On the example of Optical Coherence Tomography (OCT), which is the mostly used non-invasive acquisition method of large volumetric scans of human retinal tissues, it will be shown how incorporation of constraints on the geometry of statistical manifold results in a novel purely data driven geometric approach for order-constrained segmentation of volumetric data in any metric space. By introducing a new formulation of ordered distributions, the first major contribution of this work comprises a fully automated segmentation algorithm that comes up with a high segmentation accuracy and a high level of built-in-parallelism that as opposed to many established retinal layer segmentation methods, only takes local information as input without incorporation of additional global shape priors. As a second main contribution we introduce a novel nonlocal partial difference equation (G-PDE) for labeling metric data on graphs that is derived as nonlocal reparametrization of the assignment flow approach.
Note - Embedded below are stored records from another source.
First-principles data

r²SCAN gives Sc₄Al₃N₇ [R-3m] (-3% biaxial strain in the (0001) plane) a hole conductivity effective mass (directional harmonic mean) of 0.503 m₀, a strain energy Es of 35.16 meV per atom and an average in-plane stress (σxx + σyy)/2 (tensile > 0) of -19.26 GPa.
optB88-vdW gives In₃Al₂BN₆ [Cm] a hole conductivity effective mass (directional harmonic mean) of 0.575 m₀.
r2SCAN+D3(BJ) predicts that cubic potassium fluorosilicate [Fm-3m] (remark: doubtful) has a hole conductivity effective mass (directional harmonic mean) of 6.471 m₀.
GGA-PBEsol predicts that Te₂V₂O₉ [Fdd2] (+3% biaxial strain in the (001) plane) (remark: doubtful) has a hole conductivity effective mass (directional harmonic mean) of 2.646 m₀.
PBE+D3 gives PbCd2Te3 [P3m1] a hole conductivity effective mass (directional harmonic mean) of 0.550 m₀.
GFN1-xTB (tight binding) predicts that willemite-II silicon nitride (-4.5% biaxial strain in the (110) plane, other dimensions held) (remark: doubtful) has a hole conductivity effective mass (directional harmonic mean) of 2.128 m₀.
rev-vdW-DF2 gives PbSnO₂ [P4mm] (+1.5% uniaxial strain along [110]) (remark: doubtful) a hole conductivity effective mass (directional harmonic mean) of 2.009 m₀.
vdW-DF2 predicts that ZrSeS [P3m1] (on the lattice of SnSeS) has a hole conductivity effective mass (directional harmonic mean) of 1.031 m₀.
GGA-PBE predicts that ordered Hf₀.₇₅Zr₀.₂₅O₂ [P-42m] (remark: doubtful) has a hole conductivity effective mass (directional harmonic mean) of 1.348 m₀.
GGA-PBE gives ZrSnHf₂Si₂O₁₂ [C2] (-1% uniaxial strain along [010]) (remark: doubtful) a hole conductivity effective mass (directional harmonic mean) of 3.073 m₀.
r²SCAN gives K₅F₃Cl₂ [R-3m] (at 3 GPa) a hole conductivity effective mass (directional harmonic mean) of 2.126 m₀.
AM05 predicts that SrMgO2 [P4/mmm] has a hole conductivity effective mass (directional harmonic mean) of 1.038 m₀, a Hill-averaged shear modulus GH of 72.53 GPa, a polycrystalline Young's modulus (Hill) of 177.9 GPa, an elastic tensor component C11 of 198.9 GPa and an elastic tensor component C12 of 67.22 GPa.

DFT results

Task: estimate the transition-state theory on HSE06-D3(BJ)//r2SCAN+rVV10 with a ωB97M-V cluster correction result for the etch step (*O)3Si(OH) + HCOOH(g) → (*O)2Si(OCHO)(OH) + *OH (HCOOH breaking the Si-O back bond) on α-cristobalite SiO2(101) with 4.9 single silanols per nm² (1.63 nm² cell) (remark: r2SCAN+rVV10 missed its lab check on barriers).
Answer: common logarithm of the rate in s⁻¹ per empty site for crossing the barrier from the gas at 1 Torr and 250 °C -8.4, common logarithm of the rate in s⁻¹ per empty site for crossing the barrier from the gas at 1 Torr and 600 °C -4.8, base-10 logarithm of the first-order rate constant in s⁻¹ for reaction of the adsorbed reactant at 25 °C -15.5, base-10 logarithm of the first-order rate constant in s⁻¹ for reaction of the adsorbed reactant at 250 °C -3.7 and base-10 logarithm of the first-order rate constant in s⁻¹ for reaction of the adsorbed reactant at 600 °C 2.6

Computed values

r²SCAN predicts that Bi6IO12 (R-3) (remark: the magnetic order is undecided) has a site magnetic moment (max.) of 0.11 Bohr magnetons and a magnetization of 0.04 T.

r²SCAN+U predicts that MnVO4 (Imma) has a site magnetic moment (max.) of 3.28 Bohr magnetons, a magnetization of 0.00 T and an energy by which FM order is favored over the best competing order of -36 meV per magnetic atom.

First-principles data

| Compound | Space group | Case | Theory | Remark | Result |
|---|---|---|---|---|---|
| Ti3C | R-3c | - | HSE06 hybrid DFT | without LO-TO splitting | top zone-centre optical mode 637 1/cm |
| TlAgI4 | I-4 | at 3 GPa | DFT-LDA | - | calculated energy gap 0.37 eV |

Calculated properties

crystal & symmetry & functional & remark & mixing energy relative to Mg$_{3}$Zn$_{2}$STe$_{4}$ and Mg$_{3}$Hg$_{2}$STe$_{4}$ in the R3m structure [meV per atom] \\
\hline
Mg$_{3}$ZnHgSTe$_{4}$ & #8 & PET-MAD-S 1.6+D3(BJ) (machine-learned potential) & doubtful: the cell and its end members may not have kept one structure & -3.831 \\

Due to this parameterization, solving the G-PDE numerically is shown to be equivalent to computing the Riemannian gradient flow with respect to a nonconvex potential. In addition, by introducing a entropy-regularized difference-of-convex-functions (DC) decomposition it will be shown how the basic geometric Euler scheme for integrating the assignment flow is equivalent to solving the G-PDE by an established DC programming scheme.